Tuesday, May 15, 2018

Let your freak flag fly


I'll give you, the faithful readers of RoundSeventeen, fair warning.

We are now officially in the home stretch. My oldest daughter is about to graduate from the University of Washington in a matter of weeks. That degree did not come easy. And I'm not talking about the hours of classes, the endless labs, and the mountain of thesis papers she had to write.

I'm referring to the obscene out-of-state tuition I had to shell out for four long years. So this graduation is not only hers. It's mine. And you can be sure I'm gonna get my money's worth out of it.

With a flurry of UDUB postings.

It begins here.

If any of you are parents, or you're going to be parents, or even if you're friends with folks who are growing a family, you know there are motherhood manuals up the ying yang. Or up the Placental Canal as the case may be.
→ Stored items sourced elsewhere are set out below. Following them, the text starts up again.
SrMo2O4 (I41/amd)

SrMo2O4 was modelled from CaMo2O4 (Fd-3m) by replacing Ca by Sr.

Structure relaxed by r2SCAN in our DFT code. Relaxed separately: the hybrid HSE06 (our DFT code) and PBEsol (our DFT code).

Computing times, on virtual CPUs of a shared AMD EPYC server
Method | k-points | One run
r2SCAN (our DFT code) | 5×5×5 | 95 s on 1 CPU
PBEsol (our DFT code) | 5×5×5 | 51 s on 1 CPU
rSCAN (VASP) | 5×5×5 | not given
HSE06 (our DFT code) | 3×3×3 | 62 s on 2 CPUs
r2SCAN0 (our DFT code) | 3×3×3 | 2 min on 2 CPUs
PBEsol+DMFT (w2dynamics) | 6×6×6 | not given
One run is the wall time to compute the 14-atom cell from scratch, at fixed geometry with those k-points, plus any analysis of its bands, orbitals and charges, which differs between methods. Semilocal runs correct the energies, forces and stresses of HSE06 (our DFT code) and r2SCAN0 (our DFT code) for a coarse k-mesh, and a single run's time leaves them out. DMFT's k-points and times are for primitive cells, which can have fewer atoms, and one run covers its bands and all the iterations of its loop.

The HSE06 k-mesh is coarse, which can put its gap about 0.05 eV off. Bulk SrMo2O4 was computed with one antiparallel order, which can lower its symmetry. At its relaxed geometry under PBEsol, the parallel order ends about 100 meV per magnetic atom higher, and no other order was tried. That test may not hold for r2SCAN, which finds much larger moments. A review of the runs doubts the band gap from PBEsol+DMFT (w2dynamics), as the run may have ended in a false, metastable or unconverged electronic or spin state.

The crystal is tetragonal, I41/amd (No. 141, origin choice 1), with a = 7.011 Å, c = 7.433 Å. Its sites are O 16h (0.177, 0, 0.153); Sr 4b (0, 0, 1/2); Mo 8c (0, 1/4, 0.125). Sr has 4 O at 2.38 Å; Mo has 6 O at 2.13 to 2.16 Å.

At 0 K, r2SCAN finds it unstable, with imaginary vibration at the zone centre (down to 116i cm⁻¹).

Property | r2SCAN | HSE06 | PBEsol
Band gap (eV) | 1.09 | 2.43 | 0.00
Formation energy (eV/atom) | −2.129 | −2.013 | −1.890
Volume per atom (Å³) | 13.05 | 13.13 | 12.32
Bulk modulus (GPa) | n/a | n/a | 146
Harmonic-mean electron mass (m_e) | 0.832 | 0.979 | n/a
Harmonic-mean hole mass (m_e) | 1.16 | 1.41 | n/a

In r2SCAN the valence edge is mainly Mo d and O p; the conduction edge is mainly Mo d. r2SCAN0 typically makes a semiconductor's gap 0.7 eV too wide. The hybrid r2SCAN0 in our DFT code disagrees on the band gap, giving 3.84 eV. The machine-learned potential PET-OMat-S has no result, as it relaxes the parent to another structure. Dynamical mean-field theory (PBEsol+DMFT in w2dynamics; U = 3.7 eV and J = 0.53 eV on Mo d; a static U of 8 eV on O p) describes the paramagnet at 600 K. Such results depend on U and J, and some true Mott insulators stay metals. The paramagnet is a bad metal, in which d electrons of Mo scatter too strongly to form quasiparticles, so it has no mass enhancement. It has unscreened d moments of up to 2.3 μB.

Computed properties of TaMoAs2 (Imm2)

TaMoAs2 was built from NbMoAs2 (Imm2; itself made from NbAs by substitution) by replacing Nb by Ta.

The geometry is from PBE (VASP, 450 eV cutoff) under symmetry constraints. Values from the machine-learned potential PET-OMAD-S follow a separate relaxation.

Computing times, on virtual CPUs of a shared server
Method | k-points | One run
PBE (VASP) | 10×10×10 | 70 s on 1 CPU
r2SCAN (VASP) | 10×10×10 | 97 s on 2 CPUs
PET-OMAD-S | n/a | under 1 s on 1 CPU
One run is the wall time to compute the 4-atom cell from scratch, at fixed geometry with those k-points, plus any analysis of its bands, orbitals and charges, which differs between methods.

The plasma energy is the unscreened one, from the bands' slopes on the Fermi surface, which was sampled on a fine grid of its own, and not on the k-mesh. It is not the plasmon's energy, which is shifted by transitions between bands. Among metals that have been measured, Drude fits to optical data mostly come within 10% of such values for simple and noble metals. They are up to about 40% lower for transition metals and their compounds, and lower still for strongly correlated ones. The mean over directions is a root mean square. Spin-orbit coupling can matter with Ta: in tests on metals with 5d elements, it lowered the plasma energy by 5% typically and 17% at most. The product ρλ of resistivity and mean free path follows from the Fermi surface alone, which was sampled on a fine grid of its own, and not on the k-mesh. It assumes one mean free path λ for all electrons, and gives neither ρ nor λ by itself. The smaller it is, the less resistivity a thin film's or wire's surfaces add. As a guide to real films it is rough: among metals that have been measured, fits to resistivity against thickness match it for some, and are larger for most, at times tenfold. The mean over directions is a harmonic one. Spin-orbit coupling can matter with Ta: in tests on W and Pt, it raised ρλ by 10 to 25%.

Method | Formation energy (eV/atom) | Volume per atom (Å³) | Drude plasma energy (mean over directions), in eV | Resistivity times mean free path, ρλ (mean over directions), in 10⁻¹⁶ Ω m²
PBE | −0.362 | 17.01 | 3.57 | 18.9
PET-OMAD-S | −0.432 | 16.43 | n/a | n/a

It has no band gap in PBE, and the states at the Fermi level are mainly Mo d and Ta d.

At 0 K, PBE finds no imaginary vibration at the zone centre.

data_TaMoAs2
_symmetry_space_group_name_H-M 'Imm2'
_symmetry_Int_Tables_number 44
_cell_length_a 3.393
_cell_length_b 3.454
_cell_length_c 11.611
_cell_angle_alpha 90
_cell_angle_beta 90
_cell_angle_gamma 90
loop_
_atom_site_label
_atom_site_fract_x
_atom_site_fract_y
_atom_site_fract_z
As1 0 0 0.9161
As2 0.5 0 0.1701
Ta1 0 0 0.5001
Mo1 0 0.5 0.2477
Computed properties of PtSiGe (P4/mmm)

PtSiGe was modelled from PtSi2 (Fm-3m) by making a 2 + 2 superlattice of Si and Ge (001) planes.

How was it computed?
r2SCAN: meta-GGA DFT (VASP), gave the structure
PBEsol: plane-wave DFT (GPAW), relaxed for itself
PET-OMAD-S: machine-learned potential, relaxed for itself

Computing times, on virtual CPUs of a shared AMD EPYC server
Method | k-points | One run
r2SCAN (VASP) | 7×7×3 | not given
r2SCAN (GPAW) | 7×7×3 | 7.7 min on 8 CPUs
PBEsol (GPAW) | 7×7×3 | 2.7 min on 2 CPUs
OFR2 (VASP) | 7×7×3 | not given
PET-OMAD-S | n/a | under 1 s on 1 CPU
One run is the wall time to compute the 12-atom cell from scratch, at fixed geometry with those k-points, plus any analysis of its bands, orbitals and charges, which differs between methods.

The density of states is a broadened average over interpolated bands, and can be 20% or more from the value at the Fermi level itself.

Where are the atoms?
The crystal is tetragonal, P4/mmm (No. 123), with a = 4.161 Å, c = 11.842 Å. Its sites are Ge 4i (0, 1/2, 0.1322); Si 4i (0, 1/2, 0.3827); Pt 2g (0, 0, 0.2734), 1c (1/2, 1/2, 0), 1d (1/2, 1/2, 1/2).

What is known of its stability?
At 0 K, PET-OMAD-S finds no imaginary vibration in a supercell of 48 atoms.

What does the calculation predict?
Property | r2SCAN | PBEsol | PET-OMAD-S
Formation energy (eV/atom) | −0.362 | −0.424 | −0.441
Volume per atom (Å³) | 17.08 | 17.04 | 16.94
Bulk modulus (GPa) | n/a | n/a | 128
Density of states within 0.4 eV of E_F (states/eV per atom) | 0.33 | 0.36 | n/a

It has no band gap in r2SCAN.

There's very little however for dad's.

Oh there might be books for young fathers about What to Expect When You're Expecting, but let's face it, we're not gonna read that crap. Particularly if LeBron is staging a fourth quarter comeback or Tiger is going for another green jacket.

Daddyhood, I found, is a self taught occupation. And one of the things I've learned, particularly as a father of two girls, is that it's my job to embarrass them whenever possible. I mean thoroughly embarrass.

I've talked with other fathers, practiced in the art of sticking restaurant straws up the nose and guerrilla Facebook postings on errant open laptops, and this is our duty. It's one I take seriously.

To wit, the picture above.

That's an official 3 foot by 5 foot University of Washington Flag. Or as I call it 15 square feet of prime purple and gold humiliation, flying proudly above my front porch.

Naturally I didn't just hoist this mammoth flag for all of Culver City to see, I snapped a bunch of photos and texted it to my daughter so she could witness my handiwork.

"Ewwwwwwwwwwwwww"

"Take it down."

"That's so embarrassing."

Followed by a string of expletives to indicate her absolute mortification.

Mission Accomplished. And I have just begun.